Date of this Version

2005

Comments

Published in The American Museum of Natural History. Number 3498, 31 pp. Copyright q American Museum of Natural History 2005. Used by permission.

Abstract

Studies of key and newly discovered sections of the Upper Cretaceous Djadokhta Formation along the southern margin of the Ulan Nur Basin allow a new subdivision based on lithology. The formation and its members were mapped at both Bayn Dzak, an area that includes the Flaming Cliffs, and Tugrugyin Shireh, an area about 50 km to the northwest of Bayn Dzak. Stratigraphic sections at both localities were remeasured. The considerably enlarged formation comprises a lower Bayn Dzak Member, dominated by moderate reddish orange sands with subordinate mudstone units, and an upper Tugrugyin Member, composed of pale orange to light gray sands. Investigations of key sections at Tsonzh and Alag Teer demonstrate the presence of transitional mudstone lenses between these members within the Djadokhta Formation. Two distinct, sandy, sedimentologic facies are recognized in both members. Crossbedded intervals, occasionally exhibiting wind-ripple cross lamination, document the presenceof a Cretaceous dunefield in the Ulan Nur Basin. Structureless intervals are interpreted to represent wet sandy fluvial deposits and debris flows that moved down the dune faces. In the Bayn Dzak Member, lenses of brownish mudstone are interpreted to represent interdune deposition in shallow ponds by fluvial action. Fluvial action is also represented in the Bayn Dzak Member by beds of caliche, which contain conglomerate at the base but fine upward into limestone.
The vertebrate fauna from the Djadokhta Formation is summarized. Although the Bayn Dzak fauna lived somewhat earlier than that from Tugrugyin Shireh based on the superposition of the members, it is not clear how much earlier.
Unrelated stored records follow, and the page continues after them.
Calculated properties

C15 V2Zr, constrained to the ZrMo2 lattice by r2SCAN => density of states within about 0.2 eV of the Fermi level 2.724 states/eV per atom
Simulation summary

| Crystal | Space group | Method | Result |
|---|---|---|---|
| WLiFrO4 | #82 | r2SCAN+U | average net Bader charge per Fr atom 0.92 e; average net Bader charge per Li atom 0.90 e; average net Bader charge per W atom 2.97 e; average net Bader charge per O atom -1.20 e |
| CoSbF5 | #15 | r2SCAN+U shifted to the HSE06 gap | refractive index along the b axis at 589 nm 1.65; refractive index along the a axis at 589 nm 1.72; refractive index n for 589 nm light polarised normal to (001) 1.75 |
| HgCd(SeCN)4 | I-4 | r2SCAN | VB1–VB2 splitting 0.09 eV |
| Ti3AsSe3 | #176 | r2SCAN | magnetic polarization J 0.068 T; spin polarization at the Fermi level -21 % |
| SnInBa | #194 | r2SCAN | bulk modulus B0 34 GPa |
| Rh5Hf | #65 | r2SCAN | modulus of rigidity (G) 125 GPa; elastic modulus 321 GPa; Poisson's ratio (μ) 0.28; volumetric mass density 13.1 g/cm³; hydrostatic bulk modulus 249 GPa; universal anisotropy factor AU 0.39 |
| La2YAlN | P4/mmm | r2SCAN+rVV10 | modulus of rigidity (G) 50.9 GPa; elastic modulus 125 GPa; Poisson's ratio (μ) 0.23; volumetric mass density 5.47 g/cm³; hydrostatic bulk modulus 77.0 GPa; universal anisotropy factor AU 0.22 |
| NaO2F2 | #2 | HSE06 | theoretical smallest direct band-gap energy Eg,dir 2.00 eV |
| Zr2CoAg | P4/mmm | r2SCAN | EFG tensor eigenvalue Vzz for Zr 1.49 ×10²¹ V/m²; EFG asymmetry (Zr) 0.02; absolute value of eQV_zz/h at the zirconium nucleus 6.34 MHz; highest-frequency Zr NQR line 1.90 MHz; EFG tensor eigenvalue Vzz for Co 0.41 ×10²¹ V/m²; EFG asymmetry (Co) 0.06 |
| SnFeZnLaO6 | #7 | r2SCAN+U shifted to the HSE06 gap | refractive index approximately perpendicular to (001) at a wavelength of 589 nm 2.12; refractive index along the b axis at 589 nm 2.13; n(589 nm) at 8° from the a axis 2.16 |
| Be2RaAs2 | #139 | r2SCAN+SOC | VB split-off energy 0.52 eV; spin-orbit-induced spin splitting in the valence band 0.00 meV; coefficient α of the SOC-induced valence-band spin splitting 0.00 eV Å; conduction-electron spin splitting 0.00 meV; linear spin-splitting coefficient of the conduction band 0.00 eV Å |
| Ti2MnS6 | #164 | r2SCAN+rVV10 | total magnetic moment per atom 0.33 μ_B/atom |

The fauna from the Djadokhta Formation has previously been assigned ages from Cenomanian to earliest Maastrichtian. New magnetostratigraphic data document a sequence of normal and reversed magnetozones through the Bayn Dzak Member up into the basal Tugrugyin Member. The presence of reversed magnetozones establishes that the sediments containing the faunas were probably deposited after C34n. The quick stratigraphic succession of normal and reversed magnetozones suggests, but does not clearly establish, that the sediments may have been deposited during the rapid sequence of polarity changes in the late part of the Campanian between about 75 to 71 Ma.